What is Scalar Evolution ?

Scalar Evolution or SCEV as it's often abbreviated, is, in a very broad sense, an analysis of change (hence the "evolution" part) of scalar quantities in a program. To make that more concrete, think of our all time favorite loop:

for (int i = 0; i < UpperBound; ++i) {
  ...
}

And suppose that you want to understand how i changes. Here, obviously it changes by a constant +1 step, but now take a look at the loop below:

int main(void) {
  int i, j, k;
  i = 0;
  j = 0;
  k = 0;
  while (i < 200) {
    i += j;
    j += k;
    k += 1;
  }
  // {0,+,0,+,0,+,1}
}

It starts to get quite complicated all of a sudden. Even if we return back to the simple +1 loop, we don't have any notation to describe it.

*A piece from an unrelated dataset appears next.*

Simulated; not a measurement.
{"formula": "Ti2RuIr", "space_group": "P4/mmm", "property": "Bader charges", "method": {"name": "r²SCAN, with Bader's analysis of the density", "program": "our DFT code", "known_error": "In our tests on over 100 crystals, our DFT code's and VASP's mean charges of an element differed by 0.01 e in the median, and by about 0.3 e at most, in perchlorates, where our DFT code's match a calculation with all the electrons."}, "notes": ["A Bader charge is not an oxidation state: in a salt it's usually smaller, and in an alloy it also counts how the atoms share the space.", "Our own script averages the atoms' charges, and gives any maximum of the density on a bond between two like atoms of a non-metal or metalloid to those atoms.", "Electrons between the atoms, as in an electride, count as an atom's unless the density has a maximum there.", "The values leave out spin–orbit coupling."], "structure": {"cell": {"a": 4.287, "c": 3.184}, "sites": [["Ti", "2e", 0, 0.5, 0.5], ["Ru", "1a", 0, 0, 0], ["Ir", "1c", 0.5, 0.5, 0]], "relaxed_in": "r²SCAN", "starting_structure": "a calculated one from the Open Quantum Materials Database"}, "values": {"mean_charges_e": {"Ti": 1.5, "Ru": -1.19, "Ir": -1.81}, "mean_basin_volumes_Å3": {"Ti": 9.0, "Ru": 19.0, "Ir": 21.6}}, "ground_state": {"method": "r²SCAN", "program": "our DFT code", "energy_above_hull_meV_per_atom": 31, "magnetic_order": "none"}, "notes_on_the_results": {"notes": ["The remaining notes are on the crystal's structure and ground state.", "The crystal's relaxation began in space group Cmmm with 8 atoms in the primitive cell, and ended within 0.03 Å of the higher symmetry of space group P4/mmm."]}, "run_times": {"this_property": ["Our DFT code, r²SCAN single point with Bader charges (4 atoms, 3,388 k-points): 20 s on 4 vCPUs (Intel Xeon)."]}}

But before we go there, we should explore the space of "change" a little more. "Change" or "evolution" are pretty generic terms. I mean:

int i = 0;
i = i + 1;
i = i + 3;
i = i + 7;

One could say that i changes or evolves here and I would agree. What is more, the evolution doesn't seem to have a particular pattern, which implies that we won't be able to describe it with a consistent, closed-form entity. These are all things that we have to take into consideration when trying to understand, analyze and describe evolution of scalar variables so that we can know and set limits.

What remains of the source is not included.